Permanent downhole pressure and temperature gauges have been installed in many intelligent wells worldwide. They provide surveillance data about performances of the wells and the reservoirs in a fashion of high resolution and precision. Compared to the pressure data, the temperature data have been underutilized in petroleum industry.

In this paper, we first examine the measured downhole temperature variation caused by the Joule-Thomson effect and infer the true reservoir temperature and productivity index (PI) history from the temperature data. An analytical relationship between the temperature data and the PI will be presented. Using this relationship, many useful surveillance studies, such as monitoring the skin change of the well and the impact of reservoir compaction during the depletion can be conducted. Examples of such studies will be provided and discussed using some deepwater field data.

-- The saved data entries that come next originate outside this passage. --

Relaxed surfaces of HgBe4Te5 (I-4)

Miller indices refer to the conventional cell with roughly a = 9.2 Å, c = 5.8 Å. A slab's termination, or an adsorbate's site, needn't be the most stable one. Unless it was free, the lattice is the bulk crystal's, which may come from another functional.

A (120) slab (20 Be, 5 Hg and 25 Te atoms), relaxed in r2SCAN+rVV10:
50
Lattice="5.8247 0 0 0 20.4672 0 0 0 22.8438" pbc="T T F"
Te 1.781 0.095 6.898
Te 1.282 11.987 7.133
Te 1.2 16.685 7.193
Te 1.454 4.101 7.313
Te 1.526 8.122 7.293
Hg 2.553 14.354 7.697
Be 2.631 2.109 7.816
Be 2.581 18.515 7.8
Be 2.622 6.099 7.914
Be 2.6 10.152 7.857
Te 4.619 6.163 9.184
Hg 0.221 20.461 9.23
Be 0.075 4.09 9.342
Be 0.082 8.239 9.272
Be 0.131 12.206 9.292
Te 4.33 2.215 9.445
Te 4.448 10.22 9.362
Be 0.109 16.407 9.369
Te 4.303 18.265 9.425
Te 4.673 14.309 9.481
Te 1.71 12.306 11.212
Be 2.99 10.229 11.349
Be 3.048 14.365 11.331
Hg 2.954 6.14 11.422
Te 1.337 8.397 11.387
Te 1.558 16.374 11.422
Be 2.99 2.051 11.495
Te 1.337 3.883 11.457
Be 3.048 18.383 11.512
Te 1.71 20.442 11.631
Te 4.33 10.066 13.398
Te 4.303 14.483 13.418
Te 4.673 18.438 13.363
Te 4.448 2.06 13.482
Be 0.075 8.191 13.502
Be 0.109 16.341 13.475
Be 0.131 0.074 13.551
Be 0.082 4.041 13.572
Hg 0.221 12.286 13.614
Te 4.619 6.117 13.66
Be 2.622 6.181 14.929
Be 2.6 2.129 14.986
Be 2.631 10.171 15.028
Be 2.581 14.233 15.044
Hg 2.553 18.393 15.147
Te 1.454 8.179 15.531
Te 1.526 4.158 15.55
Te 1.282 0.293 15.711
Te 1.2 16.063 15.651
Te 1.781 12.186 15.946

A (312) slab (20 Be, 5 Hg and 25 Te atoms), relaxed in r2SCAN+rVV10 with the first 10 atoms held:
50
Lattice="7.0974 0 0 2.3171 16.7458 0 0 0 22.9357" pbc="T T F"
Te 2.239 9.085 11.236
Be 4.675 3.374 11.427
Be 7.108 10.087 11.433
Te 4.94 15.816 11.416
Hg 0 0 11.458
Te 7.053 2.782 11.481
Be 2.316 6.645 11.467
Te 7.061 12.559 11.458
Be 4.73 13.386 11.506
Te 4.597 5.808 11.7
Te 4.598 5.707 6.891
Te 7.487 12.465 7.164
Te 4.696 16.31 7.206
Te 2.463 9.168 7.279
Te 7.094 2.619 7.392
Hg 5.075 13.643 7.722
Be 2.731 6.843 7.811
Be 0.246 0.313 7.895
Be 4.954 3.563 7.86
Be 7.494 10.213 7.867
Te 8.113 15.789 9.152
Be 3.551 0.024 9.311
Hg 5.78 6.621 9.272
Be 3.486 10.056 9.334
Te 3.529 2.5 9.448
Be 1.192 3.338 9.41
Te 1.364 5.758 9.417
Te 5.861 9.425 9.406
Be 8.225 13.311 9.354
Te 3.411 12.49 9.619
Te 3.443 2.402 13.313
Te 6.049 9.147 13.409
Be 1.195 3.357 13.542
Te 1.143 5.864 13.532
Te 3.448 12.76 13.51
Be 5.837 16.714 13.546
Be 5.908 6.714 13.615
Be 8.169 13.412 13.551
Hg 3.351 9.955 13.665
Te 8.113 15.854 13.752
Be 0.378 0.177 15.04
Be 5.018 13.652 15.022
Be 2.547 7.025 15.1
Be 7.322 10.236 15.076
Hg 5.069 3.654 15.176
Te 7.069 12.556 15.578
Te 4.771 15.94 15.616
Te 0.388 2.463 15.675
Te 4.736 6.313 15.74
Te 2.103 9.16 16.049

A (130) slab (32 Be, 8 Hg and 40 Te atoms), relaxed in r2SCAN+rVV10 with the first 26 atoms held:
80
Lattice="11.6495 0 0 2.9124 14.4725 0 0 0 25.838" pbc="T T F"
Be 2.924 13.953 11.168
Be 8.749 13.953 11.168
Te 4.369 1.447 11.472
Te 10.193 1.447 11.472
Be 5.837 3.414 11.775
Be 11.661 3.414 11.775
Te 4.556 5.452 12.244
Te 10.381 5.452 12.244
Be 5.813 7.54 12.399
Be 11.638 7.54 12.399
Te 4.181 9.358 12.582
Te 10.006 9.358 12.582
Hg 5.825 11.578 12.919
Hg 11.649 11.578 12.919
Te 4.181 13.798 13.256
Te 10.006 13.798 13.256
Be 2.901 1.144 13.439
Be 8.725 1.144 13.439
Te 1.644 3.231 13.594
Te 7.469 3.231 13.594
Be 2.924 5.269 14.063
Be 8.749 5.269 14.063
Te 1.456 7.236 14.366
Te 7.281 7.236 14.366
Be 2.924 9.203 14.67
Be 8.749 9.203 14.67
Te 4.116 2.097 7.327
Te 9.691 2.369 7.311
Te 4.568 6.159 7.546
Te 10.375 6.245 7.591
Hg 11.582 0.616 7.791
Be 5.272 3.932 8.1
Be 11.154 4.098 8.189
Te 4.281 10.052 8.48
Te 10.138 10.147 8.525
Be 5.464 7.991 8.729
Be 11.283 8.088 8.772
Te 10.172 14.125 9.175
Be 3.084 1.762 9.382
Be 5.556 11.808 9.359
Be 11.273 12.056 9.431
Te 4.678 14.055 9.4
Be 8.619 1.638 9.498
Te 1.279 3.55 9.701
Te 7.077 3.566 9.696
Hg 3.057 5.747 9.861
Hg 8.832 5.727 9.908
Te 7.158 7.948 10.379
Te 12.994 7.947 10.389
Be 2.903 9.825 10.519
Be 8.758 9.796 10.514
Te 7.487 11.875 10.707
Te 13.306 11.924 10.674
Te 7.492 11.286 15.128
Te 13.302 11.228 15.167
Be 2.901 13.323 15.316
Be 8.76 13.367 15.327
Te 10.073 0.72 15.454
Te 4.253 0.751 15.454
Hg 11.74 2.951 15.924
Hg 5.972 2.943 15.982
Te 4.191 5.139 16.136
Te 9.988 5.113 16.144
Be 11.527 7.049 16.34
Te 4.685 9.097 16.436
Be 11.266 11.109 16.412
Be 6 6.914 16.457
Be 5.562 11.34 16.473
Te 10.167 9.035 16.663
Be 8.369 0.625 17.093
Be 2.552 0.662 17.082
Te 10.138 13.024 17.315
Te 4.28 13.088 17.356
Be 2.417 4.622 17.656
Be 8.182 4.713 17.736
Hg 2.837 8.094 18.046
Te 1.63 2.484 18.262
Te 7.487 2.476 18.278
Te 12.598 6.343 18.533
Te 7.028 6.551 18.511

A (211) slab (16 Be, 4 Hg and 20 Te atoms), relaxed in r2SCAN+rVV10 with the first 15 atoms held:
40
Lattice="7.0974 0 0 3.5121 10.2652 0 0 0 27.1226" pbc="T T F"
Be 7.12 0.84 11.198
Te 2.354 0.021 11.316
Te 8.141 6.838 11.794
Be 5.913 7.858 11.786
Be 8.218 4.494 12.508
Te 3.402 3.719 12.903
Be 3.479 1.28 13.123
Te 5.858 0.711 13.294
Hg 9.414 8.246 13.828
Te 4.94 7.327 13.972
Be 4.73 4.963 14.547
Te 7.061 4.144 14.666
Te 2.239 0.696 15.143
Be 7.108 1.716 15.135
Be 5.828 8.616 15.857
Te 6.423 9.284 7.024
Hg 3.96 9.832 7.762
Te 8.403 6.118 7.862
Te 3.426 2.701 8.161
Be 6.349 7.233 8.263
Be 1.555 3.948 8.862
Be 3.401 0.459 9.08
Te 9.18 9.867 9.616
Be 9.358 7.351 9.77
Te 4.678 6.805 9.917
Hg 4.539 3.976 10.391
Te 7.261 3.202 10.625
Te 8.117 7.842 16.224
Te 3.472 4.767 16.632
Be 8.167 5.429 16.558
Te 6.062 1.128 17.229
Hg 3.425 2.04 17.432
Be 5.085 5.897 17.983
Te 4.673 8.265 18.008
Be 9.364 9.024 18.015
Be 7.321 2.536 18.651
Te 7.115 4.925 18.706
Be 6.221 9.659 19.345
Te 2.092 1.673 19.819
Te 8.274 8.919 20.069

Furthermore, the downhole temperature can also be used to detect whether water breakthrough occurs via matrix or fracture. By deriving the mathematical model to quantify the distance between the water front and the thermal front, we find the breakthrough via fracture usually leads to a small front distance, while the breakthrough via matrix causes a significant front distance. Coupling with the production data which includes water cut changes in producers, the temperature history reveals the real water breakthrough scenario. Observation from this analysis is of practical interest for subsea well development because of prohibitive costs and high risks of the production logging.